Hive is a data warehousing and SQL-like query language component of Apache Hadoop. It provides a way to manage and query structured data stored in the Hadoop Distributed File System (HDFS). Hive allows you to perform ad-hoc queries, summarize data, and perform large scale data analysis.
In Hive, data is stored in tables, which can be thought of as similar to tables in a relational database. There are two types of tables in Hive:
- Managed Tables: Managed tables are the regular tables in Hive where the data and the metadata information is stored within the Hive metastore. When a managed table is dropped, both the data and the metadata information will be deleted.

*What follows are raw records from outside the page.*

CrAsBr (P-6m2), on the lattice of MoAsBr | RPBE | net magnetic moment μ 0.83 μB per atom
BiCoO2S (Pmm2) | DFT (PBEsol) | net magnetic moment μ 0.00 μB per atom
RuCo8Zn7Sb8 (Fm-3m) | DFT (PBE) | net magnetic moment μ 0.00 μB per atom
CoCl2 (C2/m) | r2SCAN meta-GGA (remark: not the ground state) | net magnetic moment μ 0.00 μB per atom
MoCrSi2 (P2_1) | revPBE (remark: doubtful) | net magnetic moment μ 0.21 μB per atom
Mn2AlB (Pmn21) | DFT (PBEsol) | net magnetic moment μ 0.85 μB per atom
Co3Ag (P-6m2), constrained to the Co3Pd lattice | r2SCAN meta-GGA | net magnetic moment μ 1.32 μB per atom
K2MnPI (Ima2), antiferromagnetic order between adjacent (110) planes | DFT (PBE) | net magnetic moment μ 0.00 μB per atom
PtFe (P4/mmm), constrained to the NiFe lattice | r2SCAN meta-GGA | net magnetic moment μ 1.53 μB per atom [experiment: unstrained Fe0.5Pt0.5 (alloy, Fm-3m): saturation moment per atom = 1.48 μB (4.2 K, magnetization)]
VPd2Pb (Fm-3m) | DFT (PBE) (remark: not the ground state; doubtful) | net magnetic moment μ 0.60 μB per atom
perovskite-type ErRh3C | LDA+U | net magnetic moment μ 0.60 μB per atom
VReS4 (P-3m1), +1% (0001) biaxial strain | optB88-vdW | net magnetic moment μ 0.11 μB per atom
AgPrH2 (P-3m1), 1.5 GPa | r2SCAN meta-GGA | net magnetic moment μ 0.52 μB per atom
RuCo3Ni (R3m) | DFT-LDA | net magnetic moment μ 0.98 μB per atom
CoNiCu (P3m1) | LAK | net magnetic moment μ 0.86 μB per atom
HfTiV2O8 (Pm) | DFT (PBEsol) | net magnetic moment μ 0.17 μB per atom
Mn6SiSnC2 (P4/mmm), on the lattice of Mn6GaSnC2 | DFT-LDA | net magnetic moment μ 0.55 μB per atom
MoMnN (I-4m2) | r2SCAN meta-GGA (remark: doubtful) | net magnetic moment μ 0.74 μB per atom
CoNiB (Fmmm), 4 GPa | DFT (PBEsol) | net magnetic moment μ 0.17 μB per atom
FeNiB2 (Amm2), uniaxial strain ∥ [010]: +2%, transverse dimensions constant | r2SCAN meta-GGA | net magnetic moment μ 0.37 μB per atom
Ni3Pd (Fm-3m) | PW91 | net magnetic moment μ 0.56 μB per atom [experiment: Ni0.75Pd0.25 (alloy, Fm-3m): saturation moment per atom = 0.59 μB]
ZrMoS4 (P2/m) | HSE06 hybrid DFT | net magnetic moment μ 0.33 μB per atom
MnS (R-3m) | revPBE | net magnetic moment μ 0.00 μB per atom
NbCrPb (P-62m) | DFT (PBEsol) | net magnetic moment μ 0.67 μB per atom
Zr3Mn8Si (P3m1), magnetic ordering: ferromagnetic | DFT (PBEsol) | net magnetic moment μ 0.04 μB per atom
Mn2Cr3O8 (P6_3mc) | r2SCAN meta-GGA | net magnetic moment μ 1.23 μB per atom
Sr2TiFeO6 (Fm-3m), constrained to the Sr2RuFeO6 lattice | r2SCAN meta-GGA | net magnetic moment μ 0.40 μB per atom
MnVAs2Br2 (Pm) | DFT (PBEsol) | net magnetic moment μ 0.66 μB per atom
MgFeO2 (P4/mmm) | DFT (PBE) | net magnetic moment μ 0.74 μB per atom
MnSbPO5 (C2/m) | PBE+U | net magnetic moment μ 0.00 μB per atom
PdCo (P-3m1), -3% (0001) biaxial strain, out-of-plane dimension fixed | DFT (PBE) (remark: not the ground state) | net magnetic moment μ 0.00 μB per atom [experiment: unstrained PdCo (alloy, Fm-3m): saturation moment per atom = 1.165 μB (magnetic induction)]
Ba2FeTaO6 (P4/mmm), antiferromagnetic order between adjacent (110) planes | HSEsol | net magnetic moment μ 0.00 μB per atom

- External Tables: External tables are similar to managed tables, but the data is stored outside of the Hive metastore. When an external table is dropped, only the metadata information will be deleted and the underlying data remains intact. External tables are useful when you want to keep the data in its original location and access it using Hive.
Here is an example of how to create a managed table in Hive:
-- Create a managed table CREATE TABLE sales ( item_id INT, sale_date STRING, sale_amount FLOAT ) ROW FORMAT DELIMITED FIELDS TERMINATED BY ',' STORED AS TEXTFILE;
In this example, we are creating a managed table called “sales” with three columns: item_id, sale_date, and sale_amount. The ROW FORMAT DELIMITED clause specifies that the data in the table is stored as plain text, with fields separated by commas. The STORED AS TEXTFILE clause specifies that the table data will be stored as text files in HDFS.
Similarly, here is an example of how to create an external table in Hive:
-- Create an external table CREATE EXTERNAL TABLE sales_ext ( item_id INT, sale_date STRING, sale_amount FLOAT ) ROW FORMAT DELIMITED FIELDS TERMINATED BY ',' STORED AS TEXTFILE LOCATION '/user/hive/sales_ext';
In this example, we are creating an external table called “sales_ext” with the same structure as the “sales” table. The LOCATION clause specifies the location of the data in HDFS. The external table “sales_ext” will access the data stored in the specified location and use the Hive metastore to manage the metadata information.